I'm struggling a bit to grok this. Are you referring to the state of
the flags from the address limit comparison? That's the result that
needs fencing before speculative execution leaks to to the user
pointer de-reference.

> The flip side is that if the MFENCE stalls the STAC that is ahead of it could be
> processed for 'free' - while it's always post barrier with my suggestion.

This 'for free' aspect is what I aiming for.

>
> But in any case it would be nice to see a discussion of this aspect in the
> changelog, even if the patch does not change.

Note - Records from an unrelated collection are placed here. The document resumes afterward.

| Crystal | Symmetry | Method | Result |
|---|---|---|---|
| tetragonal rubidium promethium telluride RbPmTe$_{4}$ | P4/nbm | r2SCAN+rVV10 shifted to the HSE06 gap | refractive index at 589 nm (across c) 4.54; refractive index at 589 nm (along c) 2.65 |
| Ca2PbSi3O9 | P-1 | r2SCAN shifted to the HSE06 gap | refractive index at 589 nm (at 55° from c) 1.78; refractive index at 589 nm (at 36° from c) 1.78; refractive index at 589 nm (at 45° from a) 1.80 |
| orthorhombic Sr-Pb compound Sr$_{2}$Pb | Pnma | r2SCAN shifted to the HSE06 gap with spin–orbit coupling | refractive index at 589 nm (along a) 2.81; refractive index at 589 nm (along b) 2.98; refractive index at 589 nm (along c) 2.97 |
| orthorhombic Ga$_{2}$Sr$_{3}$O$_{5}$Cl$_{2}$ | P2$_{1}$2$_{1}$2$_{1}$ | r2SCAN shifted to the HSE06 gap | refractive index at 589 nm (along a) 1.75; refractive index at 589 nm (along b) 1.76; refractive index at 589 nm (along c) 1.76 |
| CaSnN₂ | No. 33 | r2SCAN shifted to the HSE06 gap | refractive index at 589 nm (along a) 2.44; refractive index at 589 nm (along b) 2.39; refractive index at 589 nm (along c) 2.42 |
| monoclinic strontium zirconium bromide SrZrBr$_{6}$ | C2/m | r2SCAN+rVV10 shifted to the HSE06 gap | refractive index at 589 nm (along b) 2.01; refractive index at 589 nm (at 37° from c) 2.02; refractive index at 589 nm (at 21° from a) 2.05 |
| RbK₂PtO₂ | No. 58 | r2SCAN shifted to the HSE06 gap | refractive index at 589 nm (along a) 1.89; refractive index at 589 nm (along b) 1.97; refractive index at 589 nm (along c) 1.84 |
| GdNiB5O10 | P21/c | r2SCAN+U shifted to the HSE06 gap | refractive index at 589 nm (at 10° from a) 1.76; refractive index at 589 nm (along b) 1.79; refractive index at 589 nm (nearly perpendicular to the ab plane) 1.80 |
| monoclinic CsRuS$_{2}$O$_{8}$ | C2/m | r2SCAN shifted to the HSE06 gap | refractive index at 589 nm (at 20° from a) 1.71; refractive index at 589 nm (at 13° from c) 1.76; refractive index at 589 nm (along b) 1.87 |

I'll add a note to the changelog that having the fence after the
'stac' hopefully allows some overlap of the cost of 'stac' and the
flushing of the instruction pipeline.
Ingo Molnar Jan. 30, 2018, 6:56 a.m. UTC | #4
* Dan Williams <dan.j.williams@intel.com> wrote:

> > The flip side is that if the MFENCE stalls the STAC that is ahead of it could be
> > processed for 'free' - while it's always post barrier with my suggestion.
> 
> This 'for free' aspect is what I aiming for.

Ok.

> >
> > But in any case it would be nice to see a discussion of this aspect in the
> > changelog, even if the patch does not change.
> 
> I'll add a note to the changelog that having the fence after the
> 'stac' hopefully allows some overlap of the cost of 'stac' and the
> flushing of the instruction pipeline.

Perfect!

Thanks,

	Ingo
diff mbox

Patch

diff --git a/arch/x86/include/asm/barrier.h b/arch/x86/include/asm/barrier.h
index 30419b674ebd..5f11d4c5c862 100644
--- a/arch/x86/include/asm/barrier.h
+++ b/arch/x86/include/asm/barrier.h
@@ -46,6 +46,10 @@  static inline unsigned long array_idx_mask(unsigned long idx, unsigned long sz)
 	return mask;
 }
 
+/* prevent speculative execution past this barrier */
+#define ifence() alternative_2("", "mfence", X86_FEATURE_MFENCE_RDTSC, \
+				   "lfence", X86_FEATURE_LFENCE_RDTSC)
+
 #ifdef CONFIG_X86_PPRO_FENCE
 #define dma_rmb()	rmb()
 #else
diff --git a/arch/x86/include/asm/msr.h b/arch/x86/include/asm/msr.h
index 07962f5f6fba..e426d2a33ff3 100644
--- a/arch/x86/include/asm/msr.h
+++ b/arch/x86/include/asm/msr.h
@@ -214,8 +214,7 @@  static __always_inline unsigned long long rdtsc_ordered(void)
 	 * that some other imaginary CPU is updating continuously with a
 	 * time stamp.
 	 */
-	alternative_2("", "mfence", X86_FEATURE_MFENCE_RDTSC,
-			  "lfence", X86_FEATURE_LFENCE_RDTSC);
+	ifence();
 	return rdtsc();
 }
 
diff --git a/arch/x86/include/asm/uaccess.h b/arch/x86/include/asm/uaccess.h
index 574dff4d2913..626caf58183a 100644
--- a/arch/x86/include/asm/uaccess.h
+++ b/arch/x86/include/asm/uaccess.h
@@ -124,6 +124,11 @@  extern int __get_user_bad(void);
 
 #define __uaccess_begin() stac()
 #define __uaccess_end()   clac()
+#define __uaccess_begin_nospec()	\
+({					\
+	stac();				\
+	ifence();			\
+})
 
 /*
  * This is a type: either unsigned long, if the argument fits into
@@ -487,6 +492,10 @@  struct __large_struct { unsigned long buf[100]; };
 	__uaccess_begin();						\
 	barrier();
 
+#define uaccess_try_nospec do {						\
+	current->thread.uaccess_err = 0;				\
+	__uaccess_begin_nospec();					\
+
 #define uaccess_catch(err)						\
 	__uaccess_end();						\
 	(err) |= (current->thread.uaccess_err ? -EFAULT : 0);		\